To split this data into training, validation, and test sets in a 6:2:2 ratio, run the following command. Note that, by adding the --shuffle argument, the data is shuffled before splitting.

cvtk text-split --input data.txt --output data_subset.txt --ratios 6:2:2 --shuffle

The command generates the files data_subset.txt.0, data_subset.txt.1, and data_subset.txt.2 in the current directory. The number of samples in each file will roughly match the ratio specified by --ratios.

wc -l data.txt
# 400 data.txt

wc -l data_subset.txt.0 data_subset.txt.1 data_subset.txt.2
# 240 data_subset.txt.0
# 80 data_subset.txt.1
# 80 data_subset.txt.2
# 400 total

Theoretically, shuffling the data should give approximately the same proportion of each class in each subset. However, if the dataset is imbalanced, the distribution of classes in each subset may not be the same (e.g., data in minor classes may appear in several subsets but not in others). In such cases, users can use the --stratify option to ensure that each subset has a uniform class distribution.

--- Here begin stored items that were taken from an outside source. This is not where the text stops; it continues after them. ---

Within optB88-vdW//rev-vdW-DF2, N2* → 2 N* on B-precovered Mo(110) (23.2 B/nm²) (surface cell area 1.12 nm²) (remark: the same calculation in rev-vdW-DF2 missed its lab check on clean surfaces' barriers) is found to have an energy barrier for the surface reaction from the adsorbed initial state of 0.16 eV, an activation energy of the reverse reaction from the separately adsorbed products of 2.42 eV, a transition-state energy referenced to the vapour-phase reactant of -0.42 eV and a ΔEa,app (covered − clean), with gas-phase reference states of 0.51 eV.
Within optB88-vdW//rev-vdW-DF2, Ru(acac)3* → Ru(acac)2* + acac* on H-precovered Ru(0001) (7.5 H/nm²) (1.59 nm² cell, acac: acetylacetonate) (remark: the same calculation in rev-vdW-DF2 missed its lab check on clean surfaces' barriers; DFT didn't follow the whole path) is found to have an energy barrier for the surface reaction from the adsorbed initial state of 0.27 eV.
the surface reaction Al(C2H5)3(a) → Al(C2H5)2(a) + C2H5(a) on Al-terminated θ-CuAl2(001) in the presence of preadsorbed Cl (8.2 atoms nm⁻²) (surface cell area 1.46 nm²) was studied in rev-vdW-DF2 (remark: this method missed its lab check on clean surfaces' barriers; the surface itself rearranges), where its energy barrier for the surface reaction from the adsorbed initial state equals 0.47 eV.
dissociation of adsorbed CH3NH2 into CH2NH2* and H* on Si-terminated NiSi2(111) was studied in rev-vdW-DF2 (remark: this method missed its lab check), where its energy barrier for the surface reaction from the adsorbed initial state equals 2.02 eV and its transition-state energy referenced to the vapour-phase reactant equals 0.94 eV.
Within RPBE//rev-vdW-DF2, the reaction CH2CHCH* → CHCHCH* + H* on Si-terminated MnP-type RhSi(011) (axes b < a < c) is found to have an energy barrier for the surface reaction from the adsorbed initial state of 0.80 eV.
the reaction CHC* → CH* + C* on Ni/Si-terminated NiSi(010) (axes b < a < c) was studied in rev-vdW-DF2 (remark: this method missed its lab check; the saddle has no imaginary mode on a rigid slab; the barrier may be too low, as DFT didn't follow the whole path), where its energy barrier for the surface reaction from the adsorbed initial state equals 0.83 eV.
the reaction Ir(EtCp)(chd)* → Ir(cyclo[C(CHCH3)CHCHCHCH])(chd)* + H* on Ir(211) precovered with 7.7 O per nm² (1.82 nm² cell, chd: 1,3-cyclohexadiene) was studied in RPBE//rev-vdW-DF2 (remark: DFT didn't follow the whole path), where its energy barrier for the surface reaction from the adsorbed initial state equals 2.87 eV and its transition-state energy referenced to the vapour-phase reactant equals 2.87 eV.
Within r2SCAN+rVV10//rev-vdW-DF2, SiHCl(ads) → SiH(ads) + Cl(ads) on CoSi(100) with mixed Co/Si termination (remark: the same calculation in rev-vdW-DF2 missed its lab check; the slab's lower magnetic state isn't used) is found to have an energy barrier for the surface reaction from the adsorbed initial state of 0.20 eV.
dissociation of adsorbed AlClI2 into AlI2* and Cl* on Al-terminated Al3Ti(110) was studied in optB88-vdW//rev-vdW-DF2 (remark: the same calculation in rev-vdW-DF2 missed its lab check), where its energy barrier for the surface reaction from the adsorbed initial state equals 0.17 eV and its transition-state energy referenced to the vapour-phase reactant equals -2.11 eV.
Within rev-vdW-DF2, the surface reaction cyclo[CH2CH2CH2CHCH](ads) → cyclo[CH2CH2CHCHCH](ads) + H(ads) on Al3Sc(111) with mixed Al/Sc termination (remark: this method missed its lab check) is found to have an energy barrier for the surface reaction from the adsorbed initial state of 0.63 eV and a transition-state energy referenced to the vapour-phase reactant of -0.22 eV.
Within r2SCAN+rVV10//rev-vdW-DF2, bond cleavage in Ta(NH)Cl* yielding TaNCl* + H* on ε-TaN(10-11) terminated by N atoms (remark: the same calculation in rev-vdW-DF2 missed its lab check) is found to have an energy barrier for the surface reaction from the adsorbed initial state of 0.84 eV.
Within rev-vdW-DF2, the dissociation of adsorbed CHNHC into adsorbed CNHC and H on Ni(111) (remark: this method missed its lab check) is found to have an energy barrier for the surface reaction from the adsorbed initial state of 0.94 eV.
Within r2SCAN+rVV10//rev-vdW-DF2, the dissociation of adsorbed Rh(CH2CHCH2) into adsorbed Rh(CH2CHCH) and H on Rh(211) (remark: the same calculation in rev-vdW-DF2 missed its lab check; the slab's lower magnetic state isn't used) is found to have an energy barrier for the surface reaction from the adsorbed initial state of 0.47 eV.
Within RPBE//rev-vdW-DF2, the elementary step PtCl(CO)2* → PtCl(CO)* + CO* on Si-terminated PtSi(011) (b < a < c setting) (remark: a bond is so stretched that an adsorbate may be little more than its pieces; the barrier may be too low, as DFT didn't follow the whole path) is found to have an energy barrier for the surface reaction from the adsorbed initial state of 0.51 eV.
the reaction cyclo[CH2CH2CH2CH2CH2]* → cyclo[CH2CH2CH2CH2CH]* + H* on Si-terminated TaSi2(10-12) was studied in r2SCAN+rVV10//rev-vdW-DF2 (remark: the same calculation in rev-vdW-DF2 missed its lab check; the barrier may be too low, as DFT didn't follow the whole path), where its energy barrier for the surface reaction from the adsorbed initial state equals 1.22 eV and its transition-state energy referenced to the vapour-phase reactant equals 0.79 eV.
Within r2SCAN+rVV10//rev-vdW-DF2, the reaction AlCpI2* → AlI2* + (Cp)* on Al/Ni-terminated NiAl(110) (remark: the same calculation in rev-vdW-DF2 missed its lab check) is found to have an energy barrier for the surface reaction from the adsorbed initial state of 0.06 eV and a transition-state energy referenced to the vapour-phase reactant of -1.91 eV.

cvtk text-split --input all.txt --output data_subset.txt --ratios 6:2:2 --shuffle --stratify

COCO Format Files

The cvtk package offers several commands that allow users to combine, split, and retrieve statistics from COCO format files. The following examples demonstrate how to use these commands effectively.

File Combining

To combine multiple COCO format files, use the cvtk coco-combine command. In the example below, we combine train.json, valid.json, and test.json into a single file, dataset.json. Note that when specifying multiple files, separate them with commas without spaces.

cvtk coco-combine \
    --input train.json,valid.json,test.json \
    --output dataset.json

When executed correctly, the dataset.json file is generated. The number of images in dataset.json will be the sum of images from the input files. Additionally, the categories in dataset.json will be the union of categories from the input files, with newly assigned category IDs.

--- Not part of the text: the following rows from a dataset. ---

DFT results

Q: What does PBEsol give for the (010) surface of MoZr3C4 [C2/m] (6.5 Å film)?
A: The density of states within about 0.2 eV of the Fermi level is 0.382 states/eV per atom.

Q: What does PBE give for a neutral Sn-on-Ge antisite (site 4 of 5) in Sn3Ge5 [P3m1] (32-atom cell)?
A: The theoretical gap between filled and empty levels is 0.000 eV.

Task: estimate the LDA result for a 2D form of ordered W0.5Mo0.5Se2 [Cc] (2 layers) (remark: doubtful).
Answer: ionization potential 5.27 eV

Q: What does PBEsol give for substitutional Bi on the S site (Bi(S)) (site 1 of 3) in ordered InSe0.25S0.75 [Pm] (1 in 12)?
A: The lattice constant a is 4.363 Å, the lattice constant b is 4.037 Å, the lattice constant c is 10.93 Å, the mean distance from the doped site to its 3 nearest neighbours is 2.879 Å and the change in volume per atom is 1.111 %.

Task: estimate the MACE-MPA-0 (machine-learned potential) result for neutral antisite C on the Si sublattice (C(Si)) (next to 4 C) in CSi2 [P3m1] (24-atom cell, Si-rich).
Answer: formation energy 3.23 eV

Task: estimate the PET-MAD-S 1.6 (machine-learned potential) result for ordered MgGeCSe0.5S0.5 [Fmm2].
Answer: shear modulus (Hill average) 45.46 GPa, Young's modulus (Hill average) 115.8 GPa, highest zone-centre vibration of the computed cell 704.0 cm⁻¹, energy of mixing from MgGeCS and MgGeCSe in the Pmm2 structure 3.571 meV/atom, Poisson's ratio (Hill average) 0.274 and longitudinal speed of sound in a polycrystal 6.108 km/s

Q: What does PBEsol give for the (0001) surface of SnGe [R-3m] (21.5 Å film, hydrogen-capped)?
A: The work function is 4.61 eV.

Q: What does PBE+D4 give for a 2D form of In3Se2S [Cm] (1 layer)?
A: The electron affinity is 4.36 eV.

Q: What does PBEsol give for a (110) film of Au3CuIn2 (about 8 Å thick, with Sn for the outermost In)?
A: The work function is 4.57 eV.

Task: estimate the PBE result for substitutional Mg on the Ag site (Mg(Ag)) in VCdAgO4 [Pnma] (1 in 4).
Answer: lattice constant a 10.18 Å, lattice constant b 6.933 Å, lattice constant c 5.470 Å, mean distance from the doped site to its 4 nearest neighbours 2.070 Å and change in volume per atom -1.282 %

Task: estimate the RPBE result for the (111) surface of fluorite ceric oxide (6.3 Å film).
Answer: surface energy 0.51 J/m²
When CeO2 (Fm-3m) is measured, the mean surface energy is 0.86 J/m² (surface enthalpy, hydrated surface, averaged over facets, calorimetry on nanoparticles).

Task: estimate the PBEsol+D3 result for In2PBr [Pmn21] (remark: doubtful: the gap is so narrow that the bands may be inverted).
Answer: hole mass (harmonic mean over directions) 0.540 m_e

Q: What does PBEsol give for a neutral In-site vacancy (V(In)) (site 3 of 3) in AlGa2In3As6 [P3m1] (36-atom cell)?
A: The theoretical gap between filled and empty levels is 0.000 eV.

Task: estimate the PBE+D3(BJ) result for substitutional Sb on the Se site (Sb(Se)) (next to 2 Nb and 1 W) in MoW2NbSe8 [Pmm2] (12.5% Sb) (remark: doubtful: the average over energy may be far from the value at the Fermi level itself, and can even change the other way).
Answer: density of states within about 0.4 eV of the Fermi level 0.289 states/eV per atom

Task: estimate the PBEsol result for the (11-20) surface of ordered MgS0.25Se0.75 [P-6m2] (11.1 Å film).
Answer: surface energy 0.46 J/m²

Q: What does RPBE give for the (0001) surface of corundum-type Ti2O3 [R-3c] (6.9 Å film)?
A: The surface energy is 1.38 J/m².

Task: estimate the optB88-vdW result for NbWS3Se [P3m1] (remark: doubtful).
Answer: density of states within about 0.4 eV of the Fermi level 0.390 states/eV per atom

Q: What does r²SCAN give for the (11-20) surface of Pb2SSe [R-3m] (8.6 Å film)?
A: The ionization potential is 4.87 eV.

Task: estimate the PBEsol result for the (110) surface of rock-salt sodium iodide (9.1 Å film).
Answer: theoretical band gap 3.30 eV
When bulk NaI (Fm-3m) is measured, the band gap is 5.96 eV (from Wannier series limit, n=1 and 2 lines, optical exciton series).

Q: What does PET-OMat-S (machine-learned potential) give for ordered Ga0.75Al0.25N [C2/m]?
A: The volume is 9.4 Å³ per atom.

Task: estimate the PBEsol result for substitutional C on the N site (C(N)) (next to 4 Ga) in ordered Ga0.8Al0.2N [I-4] (1 in 15) (remark: doubtful: the moment doesn't fit the electron count, so bands are partly filled on this k-mesh).
Answer: net spin moment of the cell 0.771 μB and largest spin moment on one atom 0.173 μB

Q: What does PBE give for the (010) surface of TaNb2CN2 [Immm] (8.8 Å film) (remark: doubtful: it includes the strain energy of another functional's geometry)?
A: The surface energy is 1.12 J/m².

Q: What does PBEsol give for substitutional W on the Nb site (W(Nb)) in C15 Cr2Nb [Fd-3m] (1 in 8)?
A: The substitution energy is 0.38 eV.

Task: estimate the HSE06+D3(BJ) result for substitutional C on the N site (C(N)) (site 2 of 4) in alpha-trisilicon tetranitride [P31c] (1 in 16) (remark: doubtful: a missing or small moment may come from starting with too little spin, or none).
Answer: theoretical widest gap near the Fermi level 3.818 eV, theoretical gap between filled and empty levels 0.000 eV, net spin moment of the cell 0.000 μB and largest spin moment on one atom 0.000 μB
Experimentally, undoped Si3N4 (P31c) has an optical gap of 5.6 eV (powder, diffuse reflectance edge).

Q: What does PBEsol give for Mn3Fe3GaAs [P-4m2]?
A: The lattice constant a is 3.589 Å, the lattice constant c is 7.229 Å, the density is 8.507 g/cm³, the mean distance to the nearest neighbour is 2.536 Å and the mean distance from As to its 12 nearest neighbours is 2.539 Å.

Q: What does PBE give for Ge5Si [Imm2] (remark: doubtful: it includes the strain energy of another functional's geometry)?
A: The formation energy is 0.02 eV per atom.

Task: estimate the PBE result for a neutral P-site vacancy (V(P)) in AlGa2PAs2 [Imm2] (30-atom cell).
Answer: theoretical widest gap near the Fermi level 0.284 eV and theoretical gap between filled and empty levels 0.000 eV

Q: What does PBEsol give for a thin (110)-oriented layer of CuAu (about 10 Å thick, with Ti for the outermost Au) (remark: doubtful)?
A: The height between the outermost atoms is 8.049 Å.

Task: estimate the PBE result for the (11-20) surface of MgSiN2 (magnesium silicon nitride) [R-3m] (8.5 Å film).
Answer: theoretical smallest direct gap 2.497 eV
When MgSiN2 (Pna21) is measured, the smallest direct gap is 6.35 eV (film, optical transmittance).

Task: estimate the PBEsol result for a neutral B-on-As antisite in wurtzite BAs [P63mc] (36-atom cell).
Answer: theoretical widest gap near the Fermi level 0.862 eV and theoretical gap between filled and empty levels 0.000 eV
In the lab, undoped BAs (cubic, F-43m) shows a band gap of 1.81 eV.

Task: estimate the PBEsol result for substitutional C on the P site (C(P)) in MoP (molybdenum monophosphide) [P63/mmc] (6.25% C).
Answer: density of states within about 0.4 eV of the Fermi level 0.424 states/eV per atom

Q: What does PBEsol give for ordered LiAl0.5Ga0.5Te2 [I-4]?
A: The static dielectric constant is 9.2.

This functionality can also be executed from Python using the combine method.

File Splitting

To split a single COCO format file into multiple files, use the cvtk coco-split command. In the example below, we shuffle dataset.json and then split it into three files in a 6:2:2 ratio, saving the output as subset.bbox.json.

cvtk coco-split \
    --input ./data/strawberry/train/bbox.json \
    --output ./output/subset.bbox.json \
    --ratios 6:2:2 \
    --shuffle

Upon successful execution, three files subset.bbox.json.0, subset.bbox.json.1, and subset.bbox.json.2 are generated, each containing images in the specified 6:2:2 ratio.

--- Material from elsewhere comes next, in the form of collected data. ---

* GaAsO$_{4}$ (C222$_{1}$, orthorhombic): r2SCAN maximum phonon frequency 967 cm-1, maximum ω$_{LO}$(Γ) 967 cm-1, ⟨ω$_{ph}$⟩ 419 cm-1, Debye temperature from the mean phonon frequency 804 K, largest phonon band gap 257 cm-1, zero-point energy correction 77.9 meV atom⁻¹
* Sr2ZrIrO6 (I4/m): r2SCAN (remark: has imaginary modes; may be too low, without LO-TO splitting) maximum phonon frequency 817 cm-1
* Cd4ZnS5 (R3m): r2SCAN maximum phonon frequency 330 cm-1, maximum ω$_{LO}$(Γ) 330 cm-1, ⟨ω$_{ph}$⟩ 179 cm-1, Debye temperature from the mean phonon frequency 343 K, largest phonon band gap 42 cm-1, zero-point energy correction 33.3 meV atom⁻¹
* AgGeO(AsO$_{4}$) (C2/c, monoclinic): r2SCAN maximum phonon frequency 910 cm-1, ⟨ω$_{ph}$⟩ 377 cm-1, Debye temperature from the mean phonon frequency 724 K, largest phonon band gap 122 cm-1, zero-point energy correction 70.1 meV atom⁻¹, c$_{V}$(298 K) 0.443 kJ/(kg K)
* Ag2MnInS4 (I-4): r2SCAN maximum phonon frequency 328 cm-1, ⟨ω$_{ph}$⟩ 172 cm-1, Debye temperature from the mean phonon frequency 331 K, largest phonon band gap 46 cm-1, zero-point energy correction 32.1 meV atom⁻¹, c$_{V}$(298 K) 0.360 kJ/(kg K)
* PdSiS$_{3}$ (C2/m, monoclinic): r²SCAN+rVV10 maximum phonon frequency 584 cm-1, maximum ω$_{LO}$(Γ) 582 cm-1, ⟨ω$_{ph}$⟩ 276 cm-1, Debye temperature from the mean phonon frequency 529 K, largest phonon band gap 48 cm-1, zero-point energy correction 51.3 meV atom⁻¹
* Ba2Ir3O8 (C2/m): r2SCAN (remark: may be too low, without LO-TO splitting) maximum phonon frequency 645 cm-1
* Ba$_{2}$SiN$_{2}$ (Cmce, orthorhombic): r2SCAN (remark: may be too low, without LO-TO splitting) maximum phonon frequency 877 cm-1
* Ba$_{4}$MnSn$_{3}$O$_{12}$ (Im$\bar{3}$m, cubic): r²SCAN+U maximum phonon frequency 766 cm-1, ⟨ω$_{ph}$⟩ 296 cm-1, Debye temperature from the mean phonon frequency 567 K, largest phonon band gap 11 cm-1, zero-point energy correction 55.0 meV atom⁻¹, c$_{V}$(298 K) 0.357 kJ/(kg K)
* Mg3FeAl9Si5 (P-62m): r2SCAN maximum phonon frequency 416 cm-1, ⟨ω$_{ph}$⟩ 238 cm-1, Debye temperature from the mean phonon frequency 457 K, largest phonon band gap 0 cm-1, zero-point energy correction 44.3 meV atom⁻¹, c$_{V}$(298 K) 0.777 kJ/(kg K)
* LuWO$_{4}$ (P2/c, monoclinic): r²SCAN+U maximum phonon frequency 840 cm-1, ⟨ω$_{ph}$⟩ 358 cm-1, Debye temperature from the mean phonon frequency 687 K, largest phonon band gap 10 cm-1, zero-point energy correction 66.6 meV atom⁻¹, c$_{V}$(298 K) 0.270 kJ/(kg K)
* InRhF$_{6}$ (C2/m, monoclinic): r²SCAN+rVV10 maximum phonon frequency 691 cm-1, maximum ω$_{LO}$(Γ) 691 cm-1, ⟨ω$_{ph}$⟩ 299 cm-1, Debye temperature from the mean phonon frequency 573 K, largest phonon band gap 29 cm-1, zero-point energy correction 55.5 meV atom⁻¹
* BaCu2SiSeS3 (P1): r2SCAN maximum phonon frequency 533 cm-1, maximum ω$_{LO}$(Γ) 533 cm-1, ⟨ω$_{ph}$⟩ 198 cm-1, Debye temperature from the mean phonon frequency 380 K, largest phonon band gap 99 cm-1, zero-point energy correction 36.9 meV atom⁻¹
* SrLa3V4O16 (P-4m2): r2SCAN (remark: may be too low, without LO-TO splitting) maximum phonon frequency 882 cm-1
* NiZrTeO$_{6}$ (P$\bar{3}$1c, trigonal): r²SCAN+U maximum phonon frequency 706 cm-1, maximum ω$_{LO}$(Γ) 706 cm-1, ⟨ω$_{ph}$⟩ 378 cm-1, Debye temperature from the mean phonon frequency 724 K, largest phonon band gap 33 cm-1, zero-point energy correction 70.2 meV atom⁻¹
* AlMoO$_{4}$ (Cmmm, orthorhombic): r²SCAN+U maximum phonon frequency 877 cm-1, ⟨ω$_{ph}$⟩ 428 cm-1, Debye temperature from the mean phonon frequency 822 K, largest phonon band gap 0 cm-1, zero-point energy correction 79.7 meV atom⁻¹, c$_{V}$(298 K) 0.560 kJ/(kg K)
* ScCu$_{4}$In (F$\bar{4}$3m, cubic): r2SCAN (remark: may be too low, without LO-TO splitting) maximum phonon frequency 305 cm-1
* CsHSeO$_{4}$ (P2$_{1}$/c, monoclinic): r2SCAN maximum phonon frequency 2924 cm-1, maximum ω$_{LO}$(Γ) 2924 cm-1, ⟨ω$_{ph}$⟩ 522 cm-1, Debye temperature from the mean phonon frequency 1001 K, largest phonon band gap 1510 cm-1, zero-point energy correction 97.1 meV atom⁻¹
* SrLaS2F (P4/nmm): r2SCAN maximum phonon frequency 375 cm-1, ⟨ω$_{ph}$⟩ 175 cm-1, Debye temperature from the mean phonon frequency 335 K, largest phonon band gap 0 cm-1, zero-point energy correction 32.5 meV atom⁻¹, c$_{V}$(298 K) 0.375 kJ/(kg K)
* La$_{2}$ScCrS$_{6}$ (P2$_{1}$/c, monoclinic): r2SCAN maximum phonon frequency 377 cm-1, maximum ω$_{LO}$(Γ) 373 cm-1, ⟨ω$_{ph}$⟩ 202 cm-1, Debye temperature from the mean phonon frequency 387 K, largest phonon band gap 0 cm-1, zero-point energy correction 37.5 meV atom⁻¹
* TlPt$_{2}$S$_{3}$ (P$\bar{3}$m1, trigonal): r2SCAN maximum phonon frequency 364 cm-1, ⟨ω$_{ph}$⟩ 197 cm-1, Debye temperature from the mean phonon frequency 378 K, largest phonon band gap 82 cm-1, zero-point energy correction 36.7 meV atom⁻¹, c$_{V}$(298 K) 0.196 kJ/(kg K)
* Sr5Ga2F16 (Ccce): r2SCAN maximum phonon frequency 585 cm-1, ⟨ω$_{ph}$⟩ 247 cm-1, Debye temperature from the mean phonon frequency 473 K, largest phonon band gap 15 cm-1, zero-point energy correction 45.9 meV atom⁻¹, c$_{V}$(298 K) 0.566 kJ/(kg K)
* NiTi$_{3}$S$_{6}$ (R$\bar{3}$, rhombohedral): r2SCAN maximum phonon frequency 403 cm-1, ⟨ω$_{ph}$⟩ 234 cm-1, Debye temperature from the mean phonon frequency 448 K, largest phonon band gap 19 cm-1, zero-point energy correction 43.5 meV atom⁻¹, c$_{V}$(298 K) 0.563 kJ/(kg K)
* K4PbF6 (R-3c): r2SCAN (remark: has imaginary modes) maximum phonon frequency 372 cm-1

This functionality can also be executed from Python using the split method.

Annotation Rearrangement

To remove a specific images or categories from a given COCO format file, use the cvtk coco-remove command. The following example removes two images, a image with ID 1 and other image with file name data/strawberry/train/images/2129c05b.jpg, and a category named flower.

cvtk coco-remove \
    --input ./data/strawberry/train/bbox.json \
    --output ./output/subset.bbox.json \
    --images 1,data/strawberry/train/images/2129c05b.jpg \
    --categories flower

This functionality can also be executed from Python using the remove method.

Image Cropping

To crop images using the bounding box information in a COCO format file, use the cvtk coco-crop command. Ensure that the file_name in the COCO format file correctly points to the actual image file paths. Convert to absolute paths if necessary.

cvtk coco-crop \
    --input dataset.json \
    --output cropped_images

After execution, a cropped_images directory is created, containing cropped images. The filenames of the cropped images follow the format: “original_image_filename__category_name__coordinates.extension”, where the coordinates are the bounding box’s top-left and bottom-right coordinates as integers connected by hyphens (e.g., img01__strawberry__10-20-200-310.jpg).

This functionality can also be executed from Python using the crop method.

Retrieving Statistics

To obtain statistics from a COCO format file, such as the number of images, number of categories, and the number of objects annotated for each category, use the cvtk coco-stats command.

cvtk coco-stats \
    --input ./data/strawberry/train/bbox.json

The statistics are displayed in the standard output. If you wish to save the statistics in a JSON file or another format, use the stats method directly from Python.